For me, religion isn't being on some kind of religious high. It is more practical. It's an achievable, every-day, progressive way of being.
I frequently quote from the Holy Books of diverse religions, but I also draw upon ideas from songs and the popular press. So now I’m going to quote from a song that hit the spot with humanity so profoundly that it sold 20 million copies. I think it is a perfect song for this present holiday season of 'peace and goodwill'.
Michael Jackson’s ‘We Are The World’ expressed a thought that had been growing in the planet’s consciousness:
"There comes a time, When we hear a certain call
When the world must come together as one...
We are all a part of God's great big family And the truth, you know; love is all we need.
We are the world We are the children..."
I believe that the future of this war-weary world lies, not in the hands of politicians or international conventions, but in our own hands. Its future lies in the re-spiritualisation of mankind, beginning in the family. And from there, 'the world must come together as one'.
Such a radical goal requires a new model of family life that involves the ability for women and men - and especially for youth - to have greater, not fewer, choices which reflect and preserve the diversity of the human species, whether of age, gender, race, religion, colour or culture.
We need choices which acknowledge that not all women are mothers, that the actual period of hands-on mothering is only a relatively short time in a woman's life and that also allows opportunity for women to complement mothering with the fulfilment of other roles.
‘Abdu’l‑Bahá not only calls attention to the responsibility of parents to educate all their children, but He also clearly specifies that the “training and culture of daughters is more necessary than that of sons, ”for girls will one day be mothers, and mothers are the first educators of the new generation"---Notes, Kitab-i-Aqdas. 48
To achieve this requires us to identify, and progressively implement, a range of clear unifying principles, and to find ways of applying them, that reflect the diversity of our communities, whilst acknowledging that every family situation is unique.

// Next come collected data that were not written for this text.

CsGa3(SeO3)2F6 (space group No. 186) by r2SCAN -> electron band mass 4.70 m0
FrCm(SeO4)2 (space group No. 147) by r2SCAN -> electron band mass 0.63 m0
potassium calcium chromium fluoride KCaCrF6 (space group No. 163) by r²SCAN+U -> electron band mass 43.00 m0
Ag3CuF6 (space group P21/c) by r2SCAN -> electron band mass 5.70 m0
Ag2HgSiS4 (space group No. 31) by r2SCAN -> electron band mass 0.22 m0
cesium cadmium zinc oxide Cs2CdZn2O4 (space group No. 12) by r2SCAN -> electron band mass 0.36 m0
cesium sodium magnesium hydride Cs2NaMg2H7 (space group No. 139) by r²SCAN+rVV10 -> electron band mass 0.70 m0
Fe2VSe3 (space group P21/m) by r²SCAN+rVV10 -> electron band mass 8.50 m0
strontium aluminum nitride Sr3Al2N4 (space group No. 15) by r2SCAN -> electron band mass 1.20 m0
La3O3Se (space group R-3) by r2SCAN -> electron band mass 0.92 m0
sodium thallium copper chloride NaTlCuCl6 (space group No. 5) by r²SCAN+rVV10 -> electron band mass 17.00 m0
C15H12S8 (space group No. 14) by r²SCAN+rVV10 -> electron band mass 21.00 m0
magnesium manganese fluoride MgMnF5 (space group No. 14) by r²SCAN+U -> electron band mass 15.00 m0
S2O5F2 (space group P-421c) by r²SCAN+rVV10 -> electron band mass 0.77 m0
SrNdIO6 (space group No. 163) by r2SCAN -> electron band mass 0.72 m0
MnGe2F6 (space group No. 14) by r²SCAN+U -> electron band mass 1.40 m0
Er2Mo3O10(SeO3)2·H2O (space group No. 11) by r2SCAN -> electron band mass 2.00 m0
lutetium zirconium oxide Lu4Zr3O12 (space group No. 2) by r2SCAN -> electron band mass 2.00 m0
potassium tantalum molybdenum oxide K3Ta2MoO9 (space group No. 12) by r²SCAN+U -> electron band mass 0.54 m0
lanthanum beryllium titanium nitride LaBeTiN3 (space group No. 11) by r2SCAN -> electron band mass 1.10 m0
double perovskite Sm2NiMnO6 by r²SCAN+U -> electron band mass 2.00 m0
C15H19AgBrN3O (space group No. 2) by r²SCAN+rVV10 -> electron band mass 6.60 m0
potassium neodymium erbium telluride K2NdErTe4 (space group No. 10) by r²SCAN+rVV10 -> electron band mass 0.51 m0
Ba2CuO2I2 (space group No. 139) by r²SCAN+rVV10 -> electron band mass 0.99 m0
Cd5GeBr12 (space group No. 12) by r²SCAN+rVV10 -> electron band mass 0.42 m0
cesium uranium fluoride Cs3UF6 (space group No. 12) by r²SCAN+U -> electron band mass 0.50 m0
Mg2Al2Se5 (space group P-3m1) by r²SCAN+rVV10 -> electron band mass 0.22 m0
BaSrAg2H6 (space group C2/c) by r2SCAN -> electron band mass 0.58 m0
strontium hafnium vanadium oxide Sr2HfVO6 (space group No. 12) by r²SCAN+U -> electron band mass 1.20 m0
barium indium aluminum telluride Ba2InAlTe5 (space group No. 36) by r²SCAN+rVV10 -> electron band mass 0.81 m0
Li2PtPoO6 (space group Pnn2) by r2SCAN -> electron band mass 0.71 m0
cesium thallium arsenide Cs2TlAs (space group No. 38) by r²SCAN+rVV10 -> electron band mass 0.79 m0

We need to promote the high status of parenting, and develop a variety of models which reflect positive roles for the father as well as for the mother. We need to develop and apply the skill of consultation because this is the greatest tool to achieving agreement and unity.

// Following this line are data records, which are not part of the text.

Formula	Space group	Theory	Bulk modulus [GPa]	observed
orthorhombic Ti6Sc2AsP3	Amm2	PET-OMAD-S (machine-learned potential)	129	-
monoclinic Rb4TeSSe4	Cm	PET-OMat-S (machine-learned potential)	12	-
monoclinic Y2O3	C2/m	r²SCAN	152	Y2O3 (Ia-3): bulk modulus 145 GPa
orthorhombic Ga5Co2Sr	Immm	PBEsol	74	-
Sr2ScO3Cl	P4/nmm	PBEsol	81	-
orthorhombic AlPt3Fe2	Cmmm	PET-OMat-S (machine-learned potential)	149	-
monoclinic Zn3Ni4Mn2	C2/m	PBEsol	165	-
monoclinic V2OF4	C2/c	PET-OMat-S (machine-learned potential)	64	-
triclinic Cu4P4As3N5	P1	PET-MAD-S 1.6 (machine-learned potential)	100	-
cubic V6TeSe	Pm-3	PBEsol	195	-
rhombohedral YHI2	R3m	rVV10	29	-
rhombohedral Cu2MgSe2	R-3m	MACE-MPA-0 (machine-learned potential)	71	-
triclinic Zn6S2Te3Se	P1	Stillinger-Weber (force field)	86	-
rhombohedral AlLaB2O6	R-3	SevenNet-0+D3(BJ) (machine-learned potential)	146	-
LuY2FeCo8	R3m	SevenNet-0 (machine-learned potential)	103	-
tetragonal Cu7Ag	I4/mmm	EAM (force field)	142	-
tetragonal Sn4PdNiRu2Ta4	I-4	HSE12s	180	-
orthorhombic Zn3LaSi	Fmm2	r²SCAN	85	-
monoclinic Nb2Ti2C3	C2/m	PBEsol	225	-
trigonal Al4In3TiN8	P3m1	PET-OMat-S (machine-learned potential)	143	-
triclinic Hg3CdBeS5	P1	SevenNet-0 (machine-learned potential)	53	-
trigonal BiAlCsH	P3m1	SevenNet-l3i5 (machine-learned potential)	14	-
hexagonal NiSrO3	P63mc	PBEsol	83	-
Sc4Al2As5Se	P1	r²SCAN	77	-
cubic GaAl3Ni4Mn4Nb4	P-43m	PET-OMat-S (machine-learned potential)	184	-
monoclinic Cu7Pt3	C2/m	PBEsol	204	-
tetragonal RhWTi2	P4/mmm	PBEsol	210	-
ZnCd3STe3	R3m	Stillinger-Weber (force field)	50	-
tetragonal InWO4	I41/a	CHGNet 0.3.0 (machine-learned potential)	145	-
tetragonal Ta3As	I-4	PET-MAD-S 1.6 (machine-learned potential)	190	-
tetragonal Cu2MoTi3	P4/mmm	PET-OMat-S (machine-learned potential)	132	-
Hf2Nb3TiC6	C2/m	PET-OMat-S (machine-learned potential)	257	-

DFT results

Mg4Sb2O9 [P-3c1] was studied in HSE06, where its calculated band gap equals 4.82 eV.
Within r²SCAN, Ca3Pt2Ga2 [Pbcm] is found to have a net moment of 0.00 μB/atom.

We must continue to give consideration to how the principle of the equality of men and women can be applied in respect of the family, so that mothers can reconcile the high status of child-rearing on the one hand, with the need to participate fully and capably in the affairs of the world on the other. Precedence must be given to developing resources, services and training needed to support these principles.
For indigenous Maori, the unique and priceless role of women is so aptly expressed in the description of her child-bearing role - te whare tangata, the house of the people. The womb nurtures the first level of human existence. The placenta of the mother links the newly created soul to those presently on the earth, and further back to the ancestors, and to the land which nurtured them. The woman carries within her the first world of material existence. She is the link between past and future souls, between the first plane of physical existence and the next world.

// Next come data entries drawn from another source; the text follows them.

Calculated properties

GGA-PBEsol gives triclinic AsGa$_{2}$In$_{2}$P$_{2}$Sb (P1, no. 1) a volume of 25.4 Å3/atom.

SevenNet-0 (machine-learned potential) gives monoclinic GeHfO$_{4}$ (P2$_{1}$, no. 4) a volume of 25.6 Å3/atom. Experiment gives GeHfO4 (I41/a) a volume of 10.34 Å³/atom (diffraction).

GGA-PBE predicts that rhombohedral bismuth scandate (R3m, no. 160) has a volume of 15.1 Å3/atom. Experiment gives BiScO3 (C2) a volume of 13.73 Å³/atom (diffraction).

GGA-PBE gives InGaAl2N4 (P-42m) a volume of 12.2 Å3/atom.

MACE-MPA-0 (machine-learned potential) gives hexagonal zinc(II) sulfide (P6$_{3}$mc, no. 186) (initialized in form 1 of P63mc) a volume of 20.2 Å3/atom. Measurements on ZnS (P63mc) find a volume of 19.78 Å³/atom (16-layer polytype, diffraction).

MACE-MPA-0 (machine-learned potential) predicts that cubic potassium hexachloromolybdate(III) (Fm-3m, no. 225) has a volume of 31.9 Å3/atom.

MACE-MPA-0 (machine-learned potential) gives hexagonal IrMn$_{6}$Pd (P-6m2, no. 187) a volume of 12.5 Å3/atom.

EAM (force field) predicts that tetragonal CoFe$_{6}$Pt (P4/mmm, no. 123) (-0.8% (100) biaxial strain) has a volume of 11.4 Å3/atom.

PET-MAD-S 1.6 (machine-learned potential) gives monoclinic Al$_{3}$InMg$_{10}$ (Cm, no. 8) a volume of 21.5 Å3/atom.

GGA-PBE predicts that orthorhombic O$_{6}$Si$_{2}$Zr (C222, no. 21) (at 2 gigapascals) has a volume of 17.1 Å3/atom.

PET-OMAD-S (machine-learned potential) predicts that rhombohedral LiNaNbS$_{6}$Sb (R3, no. 146) (+3% uniaxial strain parallel to [0001]) has a volume of 25.0 Å3/atom.

SevenNet-0 (machine-learned potential) predicts that Cs4GaPCl12 (R-3m) (remark: doubtful: it relaxed to a cell whose proportions differ from the given one's by over 8%) has a volume of 34.5 Å3/atom.

PET-OMAD-S (machine-learned potential) gives PbZn2N2 (P-3m1) a volume of 13.6 Å3/atom.

LDA gives As4AlGaN3P3 (P3m1) a volume of 18.1 Å3/atom.

PBE+U predicts that Ca4Cr6MoO16 (Fmm2) has a volume of 17.0 Å3/atom.

LDA+U predicts that orthorhombic CoF$_{4}$Ni (Cmmm, no. 65) (+1.2% (001) biaxial strain) (remark: doubtful: the cell isn't fully relaxed) has a volume of 10.9 Å3/atom.

SevenNet-0 (machine-learned potential) gives tetragonal PbS$_{6}$SnTi$_{2}$ (P4/mmm, no. 123) a volume of 21.1 Å3/atom.

EAM (force field) predicts that orthorhombic Pd$_{2}$Pt (Cmmm, no. 65) has a volume of 14.7 Å3/atom.

PET-OMat-S (machine-learned potential) gives Zr6CN5 (P2/m) a volume of 12.3 Å3/atom.

MACE-MPA-0 (machine-learned potential) predicts that Cd4SSeTe2 (P3m1) (+2% uniaxial strain along [0001]) has a volume of 32.8 Å3/atom.

revTPSS predicts that rhombohedral RhRu (R-3m, no. 166) has a volume of 13.6 Å3/atom.

PET-MAD-S 1.6 (machine-learned potential) predicts that RbPb2I5 (I4/mcm) (+1.5% biaxial strain in the (110) plane) has a volume of 41.6 Å3/atom.

PET-OMAD-S (machine-learned potential) gives In2PAs (F-43m) a volume of 26.8 Å3/atom.

GFN1-xTB (tight binding) predicts that trigonal S$_{3}$SeTi$_{2}$ (P3m1, no. 156) (remark: doubtful: it relaxed to a cell whose proportions differ from the given one's by over 8%) has a volume of 17.5 Å3/atom.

The first few years of life are of crucial importance. The importance of timely provision of needs can be seen with kittens: if a kitten does not use its sight in the first 2 or 3 days of life it will remain blind.
The infant in the human world also has needs that are critical to each new phase of life. `Abdu'l-Baha said;
`A child is as a young plant: it will grow in whatever way you train it. If you rear it to be truthful, and kind, and righteous, it will grow straight, it will be fresh and tender, and will flourish. But if not, then from faulty training it will grow bent, and stand awry, and there will be no hope of changing it...Every child is potentially the light of the world-and at the same time its darkness; wherefore must the question of education be accounted as of primary importance."
In a world where men and their activities have historically taken priority, we face a unique challenge; to upend the social pyramid that places man at the top, and replace it with a kind of mental Venn diagram where the set of 'family' enfolds all possible subsets that constitute family; where all ages and generations are embraced. Where each may find a fullness of life purpose within its overlapping circles, and the world may come together as one.